I think I could listen to John Mayer sing "Heart of Life" over and over for hours. I'm listening to him now and it brings back a million memories. I shared this song with a friend of mine and everytime we needed to run to town to get the mail or go to the bank or something, we would play it in the car on repeat. Then, when we turned onto the road leading home, I would slow the car down to like 20km/h just so we could listen to it longer. It goes like this:
I hate to see you cry
Lying there in that position
There's things you need to hear
So turn off your tears
And listen
Pain throws your heart to the ground
Love turns the whole thing around
No it won't all go the way it should
But I know the heart of life is good
You know, it's nothing new
Bad news never had good timing
Then, circle of your friends
Will defend the silver lining
Pain throws your heart to the ground
Love turns the whole thing around
No it won't all go the way it should
But I know the heart of life is good
Pain throws your heart to the ground
Love turns the whole thing around
Fear is a friend who's misunderstood
But I know the heart of life is good
I know it's good
I think I just like the perspective in the song...life is good with your friends, when you share it with someone. People come and go, good things happen, bad things happen, it's all life and as long as you can share those experiences with someone who you love, it's all good. I have kind of an obsession with writing essays about life and how it is ALL of our experiences, no matter how painful or full of joy they are, that make our journey on earth what it is. So this song sums it up for me.

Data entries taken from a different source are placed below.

RuNi4 (I4/m)

The starting structure is a calculated one from the Alexandria database (agm003193742).

Method
r2SCAN: meta-GGA DFT (our DFT code), gave the structure
HSE06: hybrid DFT (our DFT code), at the r2SCAN geometry
PBEsol: plane-wave DFT (our DFT code), relaxed for itself
PET-OMat-S: machine-learned potential, relaxed for itself

Computing times, on virtual CPUs of a shared AMD EPYC server
Method | k-points | One run
r2SCAN (our DFT code) | 12×12×12 | 64 s on 1 CPU
r2SCAN (VASP) | 12×12×12 | not given
PBEsol (our DFT code) | 12×12×12 | 50 s on 1 CPU
MGGAC (VASP) | 12×12×12 | not given
r2SCAN+rVV10 (our DFT code) | 12×12×12 | 40 s on 1 CPU
HSE06 (our DFT code) | 11×11×11 | 49 s on 8 CPUs
PET-OMat-S | n/a | under 1 s on 1 CPU
One run is the wall time to compute the 5-atom cell from scratch, at fixed geometry with those k-points, plus any analysis of its bands, orbitals and charges, which differs between methods.

The properties listed below are for a state with no moment on Ni. HSE06 tends to make a metal's bands too wide and its moments too large, so a GGA is often nearer to measurement. The density of states is a broadened average over interpolated bands, and can be 20% or more from the value at the Fermi level itself.

Properties
Property | r2SCAN | HSE06 | PBEsol | PET-OMat-S
Formation energy (eV/atom) | 0.108 | n/a | 0.057 | 0.066
Volume per atom (Å³) | 11.04 | n/a | 10.95 | 11.33
Bulk modulus (GPa) | n/a | n/a | 258 | 199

I used to live in community. It's easy to get to know people and let people know you when you live so close together. I'm finding it more difficult to be myself without having people always around who are familiar, I with them and them with me. Life is just better when you can share it. But living in community, I still had to learn how to live transparent and open with people. It took me a couple years to really get it right, I experienced the fruit of thse lessons for a time and then I packed my bags and moved here. I'm starting over again and it's hard sometimes but I know from my past experience, that it's worth fighting for to have relationships with people you can really talk with.
So here's a little promise to myself, that when it gets really hard, I'll push through and step out of my comfort zone and instead of hiding, I'll make an effort to talk to someone, ask them questions and be genuinely interested in their life.